Memories.................

On a walk through the road last weekend ,A torrent of memories rushed through my mind and I began to feel a bit nostalgic for lifetimes past.

Let me explain: As I think back upon my years here, I feel like I've lived several different lives. I've gone through many different incarnations of identity, starting out as an exceedingly dependent, naive and uncertain child, and transforming into an autonomous, self-assured and aware adult. And as I think about leaving this place where I learned so much about the world, and also myself, I can't help but reminisce on the years and experiences past that have gotten me here.
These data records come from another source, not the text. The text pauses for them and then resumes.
{"formula": "Bi5Sb7", "sg": "No. 8", "xc": "PBEsol", "bulk modulus B [GPa]": 41}
{"formula": "MgMoO4", "sg": "C2/c", "xc": "PET-MAD-S 1.6+D3(BJ) (machine-learned potential)", "bulk modulus B [GPa]": 57}
{"formula": "Be2C", "sg": "Fm-3m", "xc": "WC", "bulk modulus B [GPa]": 204}
{"formula": "Pt4NiAlCo4", "sg": "No. 65", "xc": "EAM (force field)", "bulk modulus B [GPa]": 199}
{"formula": "TaMoAs2", "sg": "P-3m1", "xc": "MACE-MPA-0 (machine-learned potential)", "bulk modulus B [GPa]": 181}
{"formula": "Mg2Sc3Hf", "sg": "No. 123", "xc": "PBEsol", "bulk modulus B [GPa]": 58}
{"formula": "BaPdIn", "sg": "No. 189", "xc": "PBEsol", "bulk modulus B [GPa]": 52}
{"formula": "SnSi7C8", "sg": "No. 42", "xc": "PET-OMat-S (machine-learned potential)", "bulk modulus B [GPa]": 192}
{"formula": "La5CoAu2", "sg": "Pbam", "xc": "PBEsol", "bulk modulus B [GPa]": 54}
{"formula": "RhAsSe", "sg": "No. 198", "xc": "PBEsol", "bulk modulus B [GPa]": 152}
{"formula": "Fe2Rh6B", "sg": "No. 225", "xc": "r2SCAN", "bulk modulus B [GPa]": 237}
{"formula": "Mg8Ag2In", "sg": "No. 44", "xc": "PBEsol", "bulk modulus B [GPa]": 47}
Simulation summary

According to r²SCAN+rVV10, Co on B's site in h-BN in P63/mmc has a distance from the Co atom to its nearest neighbour, N (charge +1) of 1.76 Å, a displacement of the Co atom from the lattice site (charge +1) of 1.00 Å, a distance from the Co atom to its nearest neighbour, N (charge -1) of 1.86 Å, a displacement of the Co atom from the lattice site (charge -1) of 1.25 Å, a distance from the Co atom to its nearest neighbour, N (charge -2) of 1.89 Å and a displacement of the Co atom from the lattice site (charge -2) of 1.32 Å.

Crystal	Space group	System	Method	Remark	Result	expt.
Al2(CN2)Br4	C2/m	-	r2SCAN+D4	-	calculated band-gap energy 3.40 eV	-
BePdS2	P42/mmc	-	HSE	-	calculated band-gap energy 1.69 eV	-
Cs2MgSiO4	F-43m	temperature: 300	PET-OMAD, anharmonic (SCPH), static frequency at 300 K (on a structure that the potential relaxed and DFT didn't)	-	static-limit frequency of the softest q = 0 optical phonon at 300 K from SCPH with a machine-learned force field -14 cm-1	-
PbThI6	R3	-	rev-vdW-DF2	-	energy relative to competing phases 11 meV atom⁻¹	-
Cs2SBr4	P4/mmm	-	r2SCAN+rVV10 with independent particles and HSE06's gap, where absorption reaches 1 per μm	0.93 eV above the gap	absorption onset (α = 1 μm⁻¹) 3.73 eV	-
Cs2LiGaAs2	Pmm2	-	r²SCAN	-	magnetization M 0.00 μB/atom	-
HfAlB4	P6/mmm	-	r²SCAN	-	magnetization M 0.00 μB/atom	-
LiPbO(OH)	Pmn21	-	r²SCAN	-	magnetization M 0.00 μB/atom	-
Ge2SiH	P-1	-	r2SCAN+rVV10	-	electron density-of-states effective mass 0.68 m_e; m*_e along the lightest axis 0.18 m_e; effective electron mass m_n* in the direction of largest mass 4.63 m_e; splitting between the lowest and next conduction bands at the conduction band minimum 0.06 eV; hole DOS mass 0.86 m_e; hole effective mass in the lightest direction 0.31 m_e	-
TlI3	R-3m	-	HSE	-	calculated smallest direct gap 1.91 eV	-
1T-HfTe2	P-3m1	-	r2SCAN with spin-orbit coupling	-	E_inv (r2SCAN, negative for inverted bands) 0.31 eV	-
LaAuO3	Pnma	-	r²SCAN	-	energy relative to competing phases 96 meV atom⁻¹	-
Zn2ScSbO6	R3	-	r²SCAN	-	hydrostatic piezoelectric strain constant 3.9 pC/N; lowest eigenvalue of the piezoelectric strain tensor d_3jk (field along polar axis 3) -1.4 pC/N; max. piezoelectric shear coefficient d_shear 6.1 pC/N; largest squared coupling factor of the thickness-shear mode 2.0 %	-
K2Cd(TeO3)2	R-3m	-	r²SCAN	-	ρ 4.57 g/cm3; atomization energy per atom 3.65 eV/atom	-
GeP4Br4	F-43m	-	the Bethe-Salpeter equation (on r2SCAN's bands)	-	BSE binding energy of the lowest singlet exciton 0.681 eV; singlet–triplet exchange splitting of the lowest exciton 42.8 meV	-
V2O5	C2	-	r2SCAN+rVV10	without LO-TO splitting	ω_max(Γ) 1048 cm-1	V2O5 (layered V2O5 (PDF 41-1426), Pmmn): highest zone-centre phonon 996 cm⁻¹ (powder, operando Raman spectroscopy)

Computed values

According to rVV10, Sb₄O₂S₂TeSe [#8] (+1% uniaxial strain along [010]) has a minimum optical phonon frequency ω_min at the Γ point (imaginary modes negative) of 19.72 cm⁻¹.

At the B1WC level, ordered Mo₀.₅W₀.₅N₂ [#25] shows a calculated electronic band gap of 1.77 eV.

At the GAM level, Rb₅AgO₂Te [#123] shows a bulk modulus of 19 GPa.

According to r²SCAN, TaNbAsP [#7] (+0.5% biaxial strain in the (010) plane) (remark: without LO-TO splitting) has a highest phonon wavenumber at q = 0 (without LO–TO splitting) of 371 cm⁻¹.

According to PET-OMat-S (machine-learned potential), B4PAsSb2 [Pmm2] (at 3 GPa) has an average lattice thermal conductivity at 300 K of 149.5 W/(m K) and an average lattice thermal conductivity of the isotopically pure crystal at 300 K of 178.0 W/(m K).

According to LDA, Sc₃CoRuNi [#139] (remark: doubtful: it includes the strain energy of another functional's geometry) has a heat of formation of -0.51 eV/atom.

According to BLYP, Mg₂Cd₃SeTe₄ [#160] (+0.8% biaxial strain in the (10-10) plane) has a calculated E_g (direct) of 0.547 eV.

At the PET-OMAD-S (machine-learned potential) level, CuAgZnGeS₄ [#82] shows a V/N of 19.5 Å³ per atom.

According to GGA-PBEsol, Cs2PuCl6 [P-3m1] (+2.4% biaxial strain in the (11-20) plane, other dimensions held) has an average nearest-neighbour interatomic distance of 2.823 Å, a minimum first-shell coordination distance d_min of Cs of 3.689 Å and a longest center-to-vertex distance in the Cs coordination polyhedron of 3.845 Å.

According to SOGGA11, Li2InGaSe4 [I-4] (+3% uniaxial strain along [001]) has a calculated electronic band gap of 2.80 eV.

At the r²SCAN level, RbZnP [P-6m2] shows a V/N of 26.1 Å³ per atom.

According to HSE06, Ti₄CrC₄ [#87] has a DOS within ~0.2 eV of E_F of 0.195 states/eV per atom, a spin polarization around the Fermi energy of 0.60 % and a highest spin magnetic moment among all atomic sites of 2.862 μ_B.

First-principles data

With PBEsol, we obtain for CsLaO2 [P63/mmc] an electron effective mass of 0.53 m_e.
Calculations on Na2TaNbO6 [R3] (under biaxial strain of -1% in the (0001) plane) with PBE yield an electron effective mass of 0.77 m_e.
Calculations on Ga2Al3Sb2As3 [Cm] with r2SCAN yield an electron effective mass of 0.27 m_e.
With PBEsol, we obtain for ordered Hf0.5Zr0.5S2 [P2/m] (under biaxial strain of -1% in the (100) plane) (remark: doubtful) an electron effective mass of 0.48 m_e.
With PBE+D3(BJ), we obtain for GaAlN2 [P3m1] (-1% uniaxial strain along [0001]) an electron effective mass of 0.25 m_e.
Calculations on TlPbBr3 [Pm-3m] with LDA yield an electron effective mass of 0.58 m_e.
With rSCAN, we obtain for KCrO2 [C2/m] an electron effective mass of 1.75 m_e.
With MS2, we obtain for Ge3Si3N8 [P31c] an electron effective mass of 0.35 m_e.
With PBEsol, we obtain for CaSnZr2O6 [P4/mmm] (remark: doubtful) an electron effective mass of 0.70 m_e.
Calculations on BaS2 [C2/c] with AM05 yield an electron effective mass of 0.42 m_e.
With mBJ, we obtain for ScInO3 [Cm] an electron effective mass of 0.44 m_e.
Calculations on Ga7P4As3 [R3] with LDA yield an electron effective mass of 0.07 m_e.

Looking back, when I first moved here, I was a fresh . I didn't think long and hard about my decision to move to stupid school (VDEM) . It was simple, really. It seemed like the most terrifying thing I could think of doing. I knew that school would challenge me in ways I couldn't even imagine, and though I was petrified to do so, I knew moving here would help me gain the independence, confidence, and life skills I desperately needed. . During that first year, it really felt like i was experiencing the unwanted things for me. Its kinda hard to differentiate schooling here to metro type ,But because i was new to chitoor, and admittedly a bit intimidated and afraid, i stuck to my home. Later i got into good interaction with group of friends near my home .It seemed I spent every weekend hanging with the exact same group of friends, plus a few others we picked up along the way, that I'd spent my time with in school. We are still young, and able to go out both weekend nights and stay out 'til the sun rose

After about a year or so, I met a guy and embarked on a tempestuous and turbulent year-long relationship. That was my second identity, one that I'm certainly not proud of, but am now able to realize how much it helped mould me into the individual I am today.

Thankfully, I grew up, and shed that unfitting self. I decided that in addition to being myself, I needed to learn how to rely on nobody but myself. That was my next self-challenge.I learned to love the silence of every place i go, and really found myself in the solitude.

During these years I started meeting new friends through college and various classes, and built some of the best friendships I've ever known. One in particular, with my now dear friend, A. Without him, Im nothing. I spent a lot of time writing . This time was about me. I filled my life with aloneness, very different from loneliness, and embarked inward on a journey of self-understanding and growth. I remember feeling annoyed when people would ask for plans, like they were infringing on my "me" time...but it was all "me" time. I came to a realization, after a while, that I needed to learn to balance time to myself, and time with others.

I started writing in full swing and more, a couple of months back. It was a bold and uncalculated move, and if I had to do it over again, I wouldn't give up my day. . ...i learned a lesson from my co bloggers so,Follow this advice, because it's one of the hugest lessons I've learned during my time here till now: don't let go of one rope until you're holding onto another. I thought I was gripping the rope of WRITING tightly, but, unfortunately, the very nature of it is that it's fickle and uncertain.